Flatbed Towing Questions
Does my all-wheel-drive vehicle really need a flatbed?
Yes, in almost every case. Towing an AWD or 4x4 with two wheels rolling on the pavement can damage the transfer case or differential, and that repair costs far more than the flatbed upcharge. On a flatbed all four wheels ride on the deck, so nothing in the drivetrain turns. A wheel-lift with dollies can work in a pinch, but flatbed is the clean answer.
Can a flatbed haul my motorcycle, UTV, or zero-turn mower?

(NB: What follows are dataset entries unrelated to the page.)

Computed values

DFT-PBEsol run on Pt12PdIn3 [P4/mmm], neutral In-site vacancy (site 2 of 2), 32-atom cell, from the pure elements finished: formation enthalpy = 2.74 eV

First-principles data

r2SCAN gives rocksalt strontium sulfide (under 6 GPa pressure) a cell volume per atom of 25.2 Å3/atom. As measured, SrS (Fm-3m) at ambient pressure has a volume of 27.27 Å³/atom (diffraction).
PBE gives hexagonal FeTe (P63/mmc) a cell volume per atom of 18.6 Å3/atom. Experiment gives it a volume of 17.67 Å³/atom (diffraction).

Simulation summary

Crystal & System & Method & Remark & ΔE$_{B}$(Zn 1s, initial state) with respect to the pristine-film Zn average [eV] & Initial-state zinc 1s core-electron binding energy minus that of the same atom without the defect [eV] \\
\hline
amorphous InGaZnO4 of low density (5.24 g/cm³) & Zn atom (bonded to 4 O; 3.70 Å from the defect) at interstitial H (charge -1; as a hydroxyl; nearest metals In at 2.6 Å, Zn at 2.6 Å, Ga at 3.0 Å, Ga at 3.0 Å and Ga at 3.1 Å) & DFT (r2SCAN) & not checked against measurements; a learned potential made the glass; metals trap two of the electrons, and in HSE06 such forms are almost never as stable as charge +1; without the cell's charged background, about 0.2 eV higher per unit of positive charge; with the core hole its sign may differ & -0.25 & 0.14 \\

DFT results

formula	space group	functional	formation energy [eV/atom]
MgRh₂P₂	#139	DFT (r2SCAN)	-0.75
Hf3RhC	Cmcm	DFT (r2SCAN)	-0.81
NbCoRhIn	#216	DFT (r2SCAN)	-0.34
Ti₃Mn₃SiAs₂	#189	DFT (r2SCAN)	-0.75
Hf₃Ru₂Zn	#123	DFT (r2SCAN)	-0.65
Mg₆Ag₁₀In	#162	DFT (r2SCAN)	-0.11
Sc₅Mg₂Ir₂Au	#127	DFT (r2SCAN)	-0.63
YRh6Zn5	Immm	DFT (r2SCAN)	-0.51
Ca4TiTa3N8	R-3m	DFT (r2SCAN)	-1.50
CH₄NaO₇P₂Sm	#14	r²SCAN+rVV10	-2.03
Ca₂CrH₆	#225	DFT (r2SCAN)	-0.47
Ba₂AgS₂I₂	#139	r²SCAN+rVV10	-1.68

amorphous lanthanum hafnium oxide (Hf/(La+Hf) = 0.41) | r2SCAN with HSE06's shift (remark: a learned potential made the glass) | theoretical optical band gap E_g from the Tauc plot: 5.25 eV | n at 633 nm: 2.066
amorphous Zr59Al34Ta7 oxide | r2SCAN with HSE06's shift (remark: a learned potential made the glass) | theoretical optical band gap E_g from the Tauc plot: 5.20 eV | n at 633 nm: 2.027
a-SiBON (26.1 at.% Si, 13.4 at.% B, 36.9 at.% O and 23.6 at.% N) | r2SCAN with HSE06's shift (remark: a learned potential made the glass) | theoretical optical band gap E_g from the Tauc plot: 5.21 eV | n at 633 nm: 1.654
amorphous silicon germanium zinc oxide (Si₀.₇₆Ge₀.₁₇Zn₀.₀₇O₁.₉₃) | r2SCAN with HSE06's shift (remark: a learned potential made the glass) | theoretical optical band gap E_g from the Tauc plot: 6.01 eV | n at 633 nm: 1.523
amorphous Si57Li35Zn8 oxide | r2SCAN with HSE06's shift (remark: a learned potential made the glass) | theoretical optical band gap E_g from the Tauc plot: 5.75 eV | n at 633 nm: 1.557
a-SiCaZrBON (21.3 at.% Si, 7.9 at.% Ca, 6.3 at.% Zr, 3.9 at.% B, 43.6 at.% O and 17 at.% N) | r2SCAN with HSE06's shift (remark: a learned potential made the glass) | theoretical optical band gap E_g from the Tauc plot: 4.23 eV | n at 633 nm: 1.797
amorphous hafnium silicon tantalum oxide (Si/(Hf+Si+Ta) = 0.34, Ta/(Hf+Si+Ta) = 0.31) | r2SCAN with HSE06's shift (remark: a learned potential made the glass) | theoretical optical band gap E_g from the Tauc plot: 5.20 eV | n at 633 nm: 1.863
amorphous indium magnesium tin tungsten oxide (Mg/(In+Mg+Sn+W) = 0.3, Sn/(In+Mg+Sn+W) = 0.24, W/(In+Mg+Sn+W) = 0.16) | r2SCAN with HSE06's shift (remark: a learned potential made the glass) | theoretical optical band gap E_g from the Tauc plot: 3.56 eV | n at 633 nm: 1.991
amorphous La50Al29Hf21 oxynitride with 36% N | r2SCAN with HSE06's shift (remark: a learned potential made the glass) | theoretical optical band gap E_g from the Tauc plot: 3.58 eV | n at 633 nm: 2.193
a-SiBON (21 at.% Si, 17.9 at.% B, 45.9 at.% O and 15.3 at.% N) | r2SCAN with HSE06's shift (remark: a learned potential made the glass) | theoretical optical band gap E_g from the Tauc plot: 5.56 eV | n at 633 nm: 1.564
amorphous Si89B11 oxide | r2SCAN with HSE06's shift (remark: a learned potential made the glass) | theoretical optical band gap E_g from the Tauc plot: 8.13 eV | n at 633 nm: 1.454
amorphous silicon magnesium aluminum oxide (Mg/(Si+Mg+Al) = 0.29, Al/(Si+Mg+Al) = 0.07) | r2SCAN with HSE06's shift (remark: a learned potential made the glass) | theoretical optical band gap E_g from the Tauc plot: 6.19 eV | n at 633 nm: 1.543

We ran r2SCAN meta-GGA on SnIr<sub>5</sub>Gd<sub>2</sub>B<sub>2</sub> in P4/mbm and found that its modulus of elasticity in shear is 92 GPa and its Young's modulus (Y) is 242 GPa. When Cd<sub>4</sub>Ag<sub>2</sub>PtRh in P4/mmm is calculated with r2SCAN+rVV10, the modulus of elasticity in shear is 39.5 GPa and the Young's modulus (Y) is 107 GPa. We ran r2SCAN meta-GGA on Be<sub>2</sub>AcYbSi<sub>2</sub> in P6<sub>3</sub>/mmc and found that its modulus of elasticity in shear is 65.2 GPa and its Young's modulus (Y) is 151 GPa. We ran r2SCAN+U on harmunite (Fe<sub>2</sub>CaO<sub>4</sub>) and found that its modulus of elasticity in shear is 96.3 GPa and its Young's modulus (Y) is 245 GPa. We ran r2SCAN meta-GGA on Sr3Pd5Zn4 in C2/m and found that its modulus of elasticity in shear is 30 GPa and its Young's modulus (Y) is 80 GPa. We ran DFT (PBE) on LaCoGe in P4/nmm (no spin) and found that its modulus of elasticity in shear is 30 GPa and its Young's modulus (Y) is 76 GPa. We ran r2SCAN meta-GGA on ThU2Se3S3 in P-62m and found that its modulus of elasticity in shear is 43 GPa and its Young's modulus (Y) is 113 GPa. When AuY in Cmcm is calculated with DFT (PBE), the modulus of elasticity in shear is 17.6 GPa and the Young's modulus (Y) is 49 GPa.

{"compound": "NaInSe2", "space_group": "R-3m", "system": "+3.6% (0001) biaxial strain", "method": "DFT-PBEsol", "bulk elastic modulus [GPa]": 33}
{"compound": "LuPd3", "space_group": "Pm-3m", "method": "PET-OMAD-S (machine-learned potential)", "bulk elastic modulus [GPa]": 153}
{"compound": "IrCuAl2", "space_group": "P4/mmm", "method": "DFT (LDA)", "bulk elastic modulus [GPa]": 192}
{"compound": "RhPtRuAl3", "space_group": "P4mm", "method": "DFT-PBEsol", "bulk elastic modulus [GPa]": 213}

First-principles data

YKFr$_{2}$Cl$_{6}$ in #225 by GGA-PBEsol → volume 34 Å3/atom
Sn4N in Cmmm by TPSS → E$_{form}$ 0.2 eV atom⁻¹
Pb4ZnS4Se in R3m by HSE06 → calculated band gap 1.0 eV
ScAgI$_{4}$ in #82, 3 GPa by r²SCAN → low-frequency dielectric constant 6
enargite-type Cu$_{3}$PS$_{4}$, biaxially strained by +1.6% in the (001) plane by GGA-PBEsol → lowest zone-center optical phonon frequency (negative if imaginary) 66.66 cm^-1
Ca2TeF2 in I4/mmm by PET-MAD-S 1.6 (machine-learned potential) (remark: without LO-TO splitting) → highest phonon wavenumber at q = 0 (without LO–TO splitting) 326 cm^-1
In$_{2}$RbCsCl$_{6}$ in #8 by GGA-PBEsol (remark: without LO-TO splitting) → highest phonon wavenumber at q = 0 (without LO–TO splitting) 304 cm^-1
Mg2HgSeTe2 in Cm by MACE-MPA-0 (machine-learned potential) (remark: without LO-TO splitting) → highest phonon wavenumber at q = 0 (without LO–TO splitting) 255 cm^-1
Sr$_{3}$Sb$_{2}$O$_{8}$ in #166 by HISS+SOC (remark: without LO-TO splitting) → highest phonon wavenumber at q = 0 (without LO–TO splitting) 867 cm^-1
Rh$_{2}$BaO$_{6}$ in #162, lattice parameters set to CaRh$_{2}$O$_{6}$ values by WC → D(E) averaged from about 0.2 eV below to about 0.2 eV above E$_{F}$ 0.573 states/eV per atom
PbSi$_{7}$ in #146 by MS2 → D(E) averaged from about 0.2 eV below to about 0.2 eV above E$_{F}$ 0.097 states/eV per atom
Au4In7Cu in P-43m by PET-OMAD-S (machine-learned potential) → lowest zone-center optical phonon frequency (negative if imaginary) 29.23 cm^-1
NiAuFe in #107 by SCAN+rVV10 → calculated band gap 0.0 eV
GaCo$_{3}$ in #225 by r²SCAN (remark: doubtful) → D(E) averaged from about 0.2 eV below to about 0.2 eV above E$_{F}$ 0.789 states/eV per atom, average Fermi velocity 3.381 10⁵ m/s, DOS spin polarization near E$_{F}$ -62.36 %, largest atomic spin magnetic moment 2.106 Bohr magnetons
Ta2WTi in Fm-3m by PBEsol+DMFT → maximum long-time d-shell magnetic moment in the paramagnetic phase 0.313 Bohr magnetons, maximum instantaneous local moment of a d shell 1.643 Bohr magnetons, quasiparticle mass enhancement 1/Z 1.113
ZrAuCu4 in F-43m, -0.8% biaxial strain in the (111) plane by PET-MAD-S 1.6 (machine-learned potential) → volume 14 Å3/atom
BaCuAl2 in R-3m, on the lattice of BaPtAl2 by GGA-PBEsol → D(E) averaged from about 0.2 eV below to about 0.2 eV above E$_{F}$ 0.799 states/eV per atom, average Fermi velocity 3.956 10⁵ m/s, intraband plasma frequency ω$_{p}$ (isotropic average) 4.476 eV, (ρλ)_avg over directions 13.04 10⁻¹⁶ Ω m², basal-plane resistivity scaling figure of merit (ρ$_{0λ}$) 11.28 10⁻¹⁶ Ω m², c-axis resistivity scaling figure of merit (ρ$_{0λ}$) 18.97 10⁻¹⁶ Ω m²
SnPd$_{3}$Mg$_{2}$ in #164 by r2SCAN+SOC → volume 16 Å3/atom
SnZn$_{2}$SiN$_{4}$ in #82 by DD-RSH-CAM → calculated minimum direct band gap 3.369 eV
Zn$_{4}$OTe$_{3}$ in #215 by GGA-PBEsol → volume 23 Å3/atom
BeMgSe$_{2}$ in #115 by HSE06 (remark: doubtful: it includes the strain energy of another functional's geometry) → mixing enthalpy with respect to F-43m MgSe and F-43m BeSe 77.93 meV atom⁻¹
N$_{2}$S$_{3}$O$_{2}$ in #15 by HSE06+D3(BJ) → volume 17 Å3/atom
Hg$_{4}$SiGe$_{3}$Te$_{4}$ in #156 by GGA-PBEsol (remark: doubtful) → D(E) averaged from about 0.4 eV below to about 0.4 eV above E$_{F}$ 0.314 states/eV per atom
YKS$_{2}$ in #164, lattice parameters set to KBiS$_{2}$ values by HISS → calculated band gap 4.0 eV; vs lab value: YKS2 (R-3m): optical gap = 4.01 eV (at room temperature, from photoluminescence excitation spectra, on an Eu-doped single crystal)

cubic niobium carbide
functional: DFT-r2SCAN
a: 4.482 Å
mass density: 7.741 g/cm3
mean nearest-neighbor separation: 2.241 Å
shortest distance between niobium and a neighbouring atom: 2.241 Å
expt.: a = 4.47 Å (face centered cubic), density 7.78 g/cm³ (theoretical density)

RbCsH2Cl4 (I422), at 1.5 GPa
functional: DFT-HSE06
a: 7.112 Å
cell length c: 8.411 Å
mass density: 2.827 g/cm3
mean nearest-neighbor separation: 2.012 Å
distance from chlorine to the closest atom in its first coordination shell: 1.543 Å
largest Cl–ligand distance in the first coordination shell: 1.543 Å

LiNbPt2 (P4/mmm), +2% biaxial strain in the (001) plane
functional: DFT-r2SCAN
a: 2.935 Å
cell length c: 6.809 Å
mass density: 13.87 g/cm3
mean nearest-neighbor separation: 2.637 Å
distance from lithium to the closest atom in its first coordination shell: 2.586 Å
largest Li–ligand distance in the first coordination shell: 2.935 Å

Ca5Ga4Sn intermetallic (P4/mmm)
functional: DFT-r2SCAN
a: 3.664 Å
cell length c: 18.67 Å
mass density: 3.962 g/cm3
mean nearest-neighbor separation: 3.160 Å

DFT results

According to r²SCAN+rVV10, Cs2Pb2S3 (P21/c) has a calculated least direct gap with spin-orbit coupling of 1.59 eV.
At the DFT-r2SCAN level, B4TeO8 (#15) shows a calculated least direct gap with spin-orbit coupling of 4.54 eV.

Calculated properties

We ran DFT (r2SCAN) on Mn2Ge (P63/mmc) and found that its G-modulus is 44 GPa and its Young modulus is 114 GPa.
When ordered Ba0.5Sr0.5I2 (#11) is calculated with DFT (r2SCAN), the G-modulus is 8 GPa and the Young modulus is 20 GPa.
When Rh4Zn3Sn (#166) is calculated with DFT (r2SCAN), the G-modulus is 82 GPa and the Young modulus is 216 GPa.
When Fe2Rh3Si (#129) is calculated with DFT (r2SCAN), the G-modulus is 90 GPa and the Young modulus is 237 GPa.
We ran DFT (r2SCAN) on Mn4Pd3Pt (#139) and found that its G-modulus is 78 GPa and its Young modulus is 201 GPa.
When FeAlO3 (#161) is calculated with r2SCAN+U, the G-modulus is 122 GPa and the Young modulus is 312 GPa.
When NaLiHgO2 (P4/nmm) is calculated with DFT (r2SCAN), the G-modulus is 19 GPa and the Young modulus is 51 GPa.
When FeSe (P4/nmm) is calculated with DFT (r2SCAN), the G-modulus is 14 GPa and the Young modulus is 34 GPa.
When Ba3MnTa2O9 (P-3m1) is calculated with r2SCAN+U, the G-modulus is 80 GPa and the Young modulus is 203 GPa.
We ran r2SCAN+rVV10 on BaMgS2 (Pnma) and found that its G-modulus is 29 GPa and its Young modulus is 75 GPa.
When ZnMoS4 (#82) is calculated with DFT (r2SCAN), the G-modulus is 12 GPa and the Young modulus is 30 GPa.
When Zr2SnSe5 (#156) is calculated with r2SCAN+rVV10, the G-modulus is 19 GPa and the Young modulus is 46 GPa.
When Mn6Cu3Ga (#5) is calculated with DFT (r2SCAN), the G-modulus is 60 GPa and the Young modulus is 150 GPa.
When Zr5Ge3 (I4/mcm) is calculated with DFT (r2SCAN), the G-modulus is 76 GPa and the Young modulus is 190 GPa.
When InCrMo2O6 (#146) is calculated with r2SCAN+U, the G-modulus is 74 GPa and the Young modulus is 197 GPa.
We ran r2SCAN+rVV10 on Be4P2S (#119) and found that its G-modulus is 78 GPa and its Young modulus is 184 GPa.
When Mg4VO5 (#166) is calculated with DFT (r2SCAN), the G-modulus is 116 GPa and the Young modulus is 284 GPa.
We ran r2SCAN+rVV10 on NaAsSe2 (#7) and found that its G-modulus is 9 GPa and its Young modulus is 24 GPa.
When FeNb5O14 (#12) is calculated with DFT (r2SCAN), the G-modulus is 51 GPa and the Young modulus is 137 GPa.
We ran DFT (PBEsol) on CoTiN (P4/nmm) and found that its G-modulus is 151 GPa and its Young modulus is 378 GPa.
We ran r2SCAN+U on Tm2Cr2O7 (P21) and found that its G-modulus is 59 GPa and its Young modulus is 158 GPa.
When Ti2Mo2C3 (#12) is calculated with DFT (r2SCAN), the G-modulus is 157 GPa and the Young modulus is 385 GPa.
We ran r2SCAN+U on Nd2Cu2O5 (#84) and found that its G-modulus is 59 GPa and its Young modulus is 157 GPa.
When ordered AlSb0.5As0.5 (#160) is calculated with r2SCAN+rVV10, the G-modulus is 37 GPa and the Young modulus is 94 GPa.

Calculated properties

With the study of a defect in HSE06 (on r²SCAN's structures), we obtain for F on O's site in NaV3O8 (P21/m) a HSE06 dopant donor ionization energy EC − ED of 1.15 eV and a deepest defect transition level measured from the nearer of the VBM and CBM (HSE06) of 1.15 eV. Calculations on F at the O position in Ca2NbO4Br (Pbcm) with the study of a defect in HSE06 (on r²SCAN's structures) yield a HSE06 dopant donor ionization energy EC − ED of 1.11 eV, an EA − E_VBM of the defect (HSE06) of 3.87 eV and a deepest defect transition level measured from the nearer of the VBM and CBM (HSE06) of 1.11 eV. With a hydrogen-like model (on r²SCAN's band mass), we obtain for F at the O position in Ra2NdTaO6 (Fm-3m) (remark: a hydrogen-like estimate; 4f levels left out) a HSE06 dopant donor ionization energy EC − ED of 0.00 eV and a deepest defect transition level measured from the nearer of the VBM and CBM (HSE06) of 0.00 eV. Calculations on N at the C position in C6O2F4 (P21/c) with the study of a defect in HSE06 (with r²SCAN+rVV10's lattice and size correction) yield a HSE06 dopant donor ionization energy EC − ED of 2.14 eV.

Calculated properties

## SrPtZn intermetallic (P4/nmm, tetragonal), (100) slab, 4.3 Å thin film
r²SCAN+SOC results
vacuum work function: 2.62 eV

## Ag2AuIn intermetallic (P3m1, trigonal), (11-20) slab, 7.5 Å thin film
r2SCAN results
vacuum work function: 4.26 eV

## Au6Ag5In intermetallic (Immm, orthorhombic), (001) slab, 6.1 Å thin film
PBEsol results
remark: doubtful
vacuum work function: 4.84 eV

## LiO3 (lithium oxide) (Imm2, orthorhombic), (100) slab, 4.1 Å thin film
r²SCAN+rVV10 results
vacuum work function: 5.36 eV

## Ru2PtGa3 intermetallic, (010) thin film, roughly 13 Å in thickness, corresponding to a {110} face of the cubic parent
rMS-RPBEl results
vacuum work function: 4.59 eV

## MnRuNiAl intermetallic (F-43m, cubic), (110) slab, 6.2 Å thin film
SOGGA results
vacuum work function: 4.64 eV

## Ni5AsTe2 (I4/mmm, tetragonal), ultrathin sheet, layer count 2
r²SCAN+rVV10 results
vacuum work function: 4.30 eV

## BaYZn2Ge2 (barium yttrium zinc germanide) (P-3m1, trigonal), (11-20) slab, 8.5 Å thin film
PBEsol results
vacuum work function: 3.41 eV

pristine surface of amorphous InGaZnO₄, surface Ga atom (bonded to 4 O, and to Cl of the adsorbate; 1.9 Å below the adsorbate-free surface's top heavy atom) beside intact adsorbed BCl3, surface coverage 0.86 nm⁻² by r2SCAN+rVV10 (remark: one small patch, and a learned potential made the glass; partly dissociated, with a bond stretched by over 18%; at best metastable, as a reacted form is lower) => distance from Ga to its nearest bonded O neighbour 1.82 Å, longest Ga–O bond 2.04 Å, Ga–Cl bond length to the adsorbate 2.38 Å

Computed values

formula & functional & lowest indirect valley (X or L) energy above the direct valley [eV] \\
\hline
GaIn3Sb4 at −0.3% strain & HSE with spin-orbit coupling, exact exchange interpolated by composition & 0.259 \\
Ga3InAs4 structure under an imposed strain of +0.45% & HSE with spin-orbit coupling, exact exchange interpolated by composition & 0.564 \\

DFT results

ScGe$_2$SbSe$_2$S$_3$ (Cm, no. 8); PET-OMat-S (machine-learned potential); highest zone-centre vibration of the computed cell 288.3 cm⁻¹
With SevenNet-0 (machine-learned potential), we obtain for NaLi2Lu3Rh3Sb3 in Imm2, No. 44 a volume of 18 Å³ per atom.
Calculations on NiPtAl in Pnma, No. 62 with LDA yield a volume of 13 Å³ per atom.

Calculated properties

r²SCAN gives Ca3P2S8 (P-3m1) (remark: has imaginary modes; without LO-TO splitting) a highest-frequency Γ mode without LO–TO splitting of 639 cm-1.
HSE06 + spin-orbit coupling predicts that thorium(IV) phosphide (I-43d, No. 220) has a 300 K thermoelectric power (TEP) without doping of -226 μV K⁻¹, a 600 K thermoelectric power (TEP) without doping of -146 μV K⁻¹ and a 900 K thermoelectric power (TEP) without doping of -104 μV K⁻¹.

Simulation summary

Task: estimate the MACE-MPA-0 (machine-learned potential) result for trigonal BN3Sc2 (P3m1, no. 156).
Answer: volume 11.7 Å³ per atom

Q: What does PBE+U give for cubic Ba2IrO6V (Fm-3m, no. 225)?
A: The volume is 12.9 Å³ per atom.

Q: What does optB88-vdW give for rhombohedral CoFeSi4 (R-3m, no. 166) (external pressure of 10 GPa)?
A: The volume is 12.4 Å³ per atom.

Task: estimate the GFN1-xTB (tight binding) result for β-elemental tin.
Answer: volume 22.2 Å³ per atom
Experimentally, it has a volume of 27.05 Å³/atom (diffraction).

Q: What does GFN1-xTB (tight binding) give for hexagonal SiSn (P63/mmc, no. 194) (remark: doubtful: it relaxed to a cell whose proportions differ from the given one's by over 8%)?
A: The volume is 18.6 Å³ per atom.

Task: estimate the r2SCAN result for In4SiO8 (C2/m) (at 3 GPa).
Answer: volume 12.5 Å³ per atom

Task: estimate the PBE+D3(BJ) result for hexagonal B3FeN4 (P-6m2, no. 187) (external pressure of 1.5 GPa).
Answer: volume 9.7 Å³ per atom

Task: estimate the PBE result for TiNiSi2 (P4/mmm) (+2% biaxial strain in the (001) plane).
Answer: volume 13.2 Å³ per atom

Task: estimate the SevenNet-l3i5 (machine-learned potential) result for rhombohedral Al2GaInO6 (R3, no. 146) (under uniaxial strain of -1.2% in the [0001] direction).
Answer: volume 9.9 Å³ per atom

Q: What does GFN1-xTB (tight binding) give for SiGe (Pmma)?
A: The volume is 23.1 Å³ per atom.

Task: estimate the rigid-ion Morse (force field) result for tetragonal GeO8Si2Zr (I-4, no. 82) (-0.75% biaxial strain parallel to (001)).
Answer: volume 9.8 Å³ per atom

Q: What does PBEsol give for tetragonal GeMoSi (I4mm, no. 107) (+1% biaxial strain parallel to (001))?
A: The volume is 14.6 Å³ per atom.

Task: estimate the PBE result for orthorhombic Cl3Sb3Sr2Zr2 (Amm2, no. 38).
Answer: volume 31.6 Å³ per atom

Task: estimate the PBEsol result for hexagonal PtRu (P-6m2, no. 187).
Answer: volume 14.2 Å³ per atom

Q: What does MACE-MPA-0 (machine-learned potential) give for monoclinic strontium zinc tungstate (-1% biaxial strain parallel to (001))?
A: The volume is 13.0 Å³ per atom.
In the lab, unstrained Sr2ZnWO6 (P21/c) shows a volume of 12.52 Å³/atom (diffraction).

Q: What does PBE give for trigonal CrHf2N3 (P-3m1, no. 164) (+3% biaxial strain parallel to (0001))?
A: The volume is 11.1 Å³ per atom.

Q: What does PBE+D3(BJ) give for WSTe (P-6m2)?
A: The volume is 20.4 Å³ per atom.

Q: What does PET-OMAD-S+D3(BJ) (machine-learned potential) give for β-gallium monosulfide (+3% biaxial strain parallel to (0001))?
A: The volume is 21.2 Å³ per atom.
Measurements on unstrained GaS (P63/mmc) find a volume of 21.57 Å³/atom (diffraction).

Q: What does r2SCAN+rVV10 give for cubic GeSn (F-43m, no. 216)?
A: The volume is 28.5 Å³ per atom.

Task: estimate the PBEsol result for monoclinic Al3As2GaSb2 (Pm, no. 6) (under uniaxial strain of +1% in the [010] direction).
Answer: volume 26.0 Å³ per atom

Q: What does PET-OMat-S (machine-learned potential) give for cubic O6SnSr2Ti (Fm-3m, no. 225)?
A: The volume is 13.1 Å³ per atom.

Task: estimate the r2SCAN result for NbTi3O8 (C2/m).
Answer: volume 10.8 Å³ per atom

Task: estimate the rigid-ion Morse (force field) result for tetragonal MgO2Zn (P4/mmm, no. 123) (+1.5% biaxial strain parallel to (001)).
Answer: volume 9.5 Å³ per atom

Task: estimate the r2SCAN result for monoclinic MgTe3Zn2 (Cm, no. 8) (under uniaxial strain of +2% in the [100] direction).
Answer: volume 30.5 Å³ per atom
Computed values

With r²SCAN, we obtain for the point defect Fe_Al in wurtzite AlN (charge state +1, 4 unpaired electrons) an off-centre shift of iron relative to the lattice site of 0.03 Å.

Calculated properties

B2 PtAl (Pm-3m) | optB88-vdW | cell volume per atom 14.8 Å³/atom
ordered AuTe0.5Se0.25S0.25 (Cm) | PET-MAD-S 1.6 (machine-learned potential) | cell volume per atom 26.0 Å³/atom
Co3PtN (Pm-3m) | DFT-r2SCAN | cell volume per atom 10.9 Å³/atom
In2ZnIr (P6_3/mmc) | DFT-HSE06 | cell volume per atom 18.4 Å³/atom
ordered CuGa0.5Al0.5Se2 (I-4) | PET-OMat-S (machine-learned potential) | cell volume per atom 22.4 Å³/atom
Mn3Co4Ge (I4/mmm), +1.6% biaxial strain in the (100) plane | DFT-HSE06 (remark: doubtful) | cell volume per atom 13.4 Å³/atom
MgCuIr2 (Cmm2) | PET-OMAD-S (machine-learned potential) | cell volume per atom 14.2 Å³/atom
MgAuIn (F-43m) | DFT-r2SCAN | cell volume per atom 22.4 Å³/atom
Pb2TlCsCl6 (R3) | r2SCANh | cell volume per atom 34.8 Å³/atom
Al2AgCo2 (C2/m) | SevenNet-0 (machine-learned potential) | cell volume per atom 14.1 Å³/atom
BaPdF6 (barium hexafluoropalladate) (Fm-3m) | DFT-r2SCAN | cell volume per atom 22.3 Å³/atom
Ag2Te2Se (C2/m) | DFT-HSE06 | cell volume per atom 26.3 Å³/atom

Most flatbed operators move motorcycles, side-by-sides, mowers, and small equipment regularly. The key is tie-down points and total weight, so describe exactly what needs moving when you call. Motorcycles need proper soft straps and a wheel chock, and it is fair to ask the operator whether they carry that gear before the truck rolls.
Why does flatbed cost more than a standard tow?
The truck itself costs more to buy and run, and loading takes longer because the vehicle is winched up the deck and strapped at four points. Expect roughly $20 to $50 over a comparable wheel-lift tow on a local job. For vehicles that need a flatbed, that difference is cheap insurance against drivetrain or body damage.
My car is lowered. Will it scrape going onto the deck?
Tell the operator the car is lowered when you call. Drivers handle low cars with wood planks or race ramps to soften the deck angle, and some trucks have shallower load angles than others. A splitter or lip can survive loading fine if the driver knows about it in advance, so say so up front.